• [WHAT IS NEEDED]:
If a line in the listing below includes the string "search", pull it out.

• [MATERIAL SHOWN]:
>>

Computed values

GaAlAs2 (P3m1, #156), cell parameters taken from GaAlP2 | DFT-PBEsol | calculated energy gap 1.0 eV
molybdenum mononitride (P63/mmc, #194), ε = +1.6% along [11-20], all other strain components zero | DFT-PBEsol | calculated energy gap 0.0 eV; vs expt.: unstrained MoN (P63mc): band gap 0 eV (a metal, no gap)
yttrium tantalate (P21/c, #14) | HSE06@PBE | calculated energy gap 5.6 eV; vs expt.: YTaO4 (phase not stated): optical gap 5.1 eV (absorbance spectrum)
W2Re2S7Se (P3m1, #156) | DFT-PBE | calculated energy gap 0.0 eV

<<
>>

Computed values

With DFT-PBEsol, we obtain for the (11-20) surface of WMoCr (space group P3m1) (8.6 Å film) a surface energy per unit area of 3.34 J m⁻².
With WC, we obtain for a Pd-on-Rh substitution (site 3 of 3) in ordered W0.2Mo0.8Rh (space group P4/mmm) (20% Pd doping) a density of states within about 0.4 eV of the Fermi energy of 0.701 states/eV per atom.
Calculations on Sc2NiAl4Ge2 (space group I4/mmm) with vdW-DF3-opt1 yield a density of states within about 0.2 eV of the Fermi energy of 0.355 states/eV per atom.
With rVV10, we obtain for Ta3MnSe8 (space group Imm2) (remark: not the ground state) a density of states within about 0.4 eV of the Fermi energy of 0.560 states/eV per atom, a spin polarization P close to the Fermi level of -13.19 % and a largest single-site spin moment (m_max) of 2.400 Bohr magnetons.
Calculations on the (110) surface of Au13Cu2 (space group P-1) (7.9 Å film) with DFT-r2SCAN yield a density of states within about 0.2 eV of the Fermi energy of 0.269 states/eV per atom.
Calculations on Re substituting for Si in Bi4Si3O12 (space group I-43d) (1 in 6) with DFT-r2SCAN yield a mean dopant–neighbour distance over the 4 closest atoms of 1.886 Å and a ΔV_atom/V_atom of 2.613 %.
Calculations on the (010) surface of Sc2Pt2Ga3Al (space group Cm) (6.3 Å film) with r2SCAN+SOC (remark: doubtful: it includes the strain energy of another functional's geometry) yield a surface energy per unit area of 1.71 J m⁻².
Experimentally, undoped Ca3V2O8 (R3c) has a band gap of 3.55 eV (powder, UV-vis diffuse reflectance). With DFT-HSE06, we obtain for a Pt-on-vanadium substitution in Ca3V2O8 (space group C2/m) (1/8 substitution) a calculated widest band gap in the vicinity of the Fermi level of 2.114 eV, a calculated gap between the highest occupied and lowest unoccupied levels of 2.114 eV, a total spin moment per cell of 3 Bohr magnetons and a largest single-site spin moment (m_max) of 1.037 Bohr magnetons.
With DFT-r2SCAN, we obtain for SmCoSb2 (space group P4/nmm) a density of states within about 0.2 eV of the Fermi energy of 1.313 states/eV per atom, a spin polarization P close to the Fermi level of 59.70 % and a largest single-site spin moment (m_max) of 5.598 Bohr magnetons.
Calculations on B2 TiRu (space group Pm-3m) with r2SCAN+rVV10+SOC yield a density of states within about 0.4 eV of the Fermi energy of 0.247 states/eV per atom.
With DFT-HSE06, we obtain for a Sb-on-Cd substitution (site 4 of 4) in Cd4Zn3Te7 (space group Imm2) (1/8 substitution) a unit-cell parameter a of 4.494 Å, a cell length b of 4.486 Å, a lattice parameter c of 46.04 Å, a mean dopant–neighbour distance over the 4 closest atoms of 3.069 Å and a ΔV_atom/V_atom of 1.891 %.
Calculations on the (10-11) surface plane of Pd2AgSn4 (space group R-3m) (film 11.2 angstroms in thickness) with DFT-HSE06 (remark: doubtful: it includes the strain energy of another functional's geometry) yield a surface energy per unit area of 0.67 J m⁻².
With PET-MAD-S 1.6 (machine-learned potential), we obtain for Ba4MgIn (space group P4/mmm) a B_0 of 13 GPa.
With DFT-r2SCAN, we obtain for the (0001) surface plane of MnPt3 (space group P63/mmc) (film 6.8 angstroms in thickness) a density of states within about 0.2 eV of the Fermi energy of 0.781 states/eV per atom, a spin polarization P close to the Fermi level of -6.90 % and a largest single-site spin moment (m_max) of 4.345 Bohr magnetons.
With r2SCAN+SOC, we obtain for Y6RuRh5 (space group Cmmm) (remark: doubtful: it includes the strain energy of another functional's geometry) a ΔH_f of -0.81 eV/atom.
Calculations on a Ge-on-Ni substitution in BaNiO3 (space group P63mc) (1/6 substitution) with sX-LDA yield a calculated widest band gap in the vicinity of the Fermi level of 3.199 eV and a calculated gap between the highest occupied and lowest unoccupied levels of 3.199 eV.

<<
>>

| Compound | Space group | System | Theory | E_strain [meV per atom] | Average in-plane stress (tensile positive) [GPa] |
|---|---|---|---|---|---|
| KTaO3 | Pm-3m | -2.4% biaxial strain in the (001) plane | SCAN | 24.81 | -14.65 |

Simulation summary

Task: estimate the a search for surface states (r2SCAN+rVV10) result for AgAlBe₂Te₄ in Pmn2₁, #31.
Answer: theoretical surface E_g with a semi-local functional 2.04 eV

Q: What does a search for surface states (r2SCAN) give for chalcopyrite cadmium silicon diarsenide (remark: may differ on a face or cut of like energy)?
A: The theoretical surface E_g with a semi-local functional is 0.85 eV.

<<

• [EXPECTED ANSWER]:
Task: estimate the a search for surface states (r2SCAN+rVV10) result for AgAlBe₂Te₄ in Pmn2₁, #31.
Q: What does a search for surface states (r2SCAN) give for chalcopyrite cadmium silicon diarsenide (remark: may differ on a face or cut of like energy)?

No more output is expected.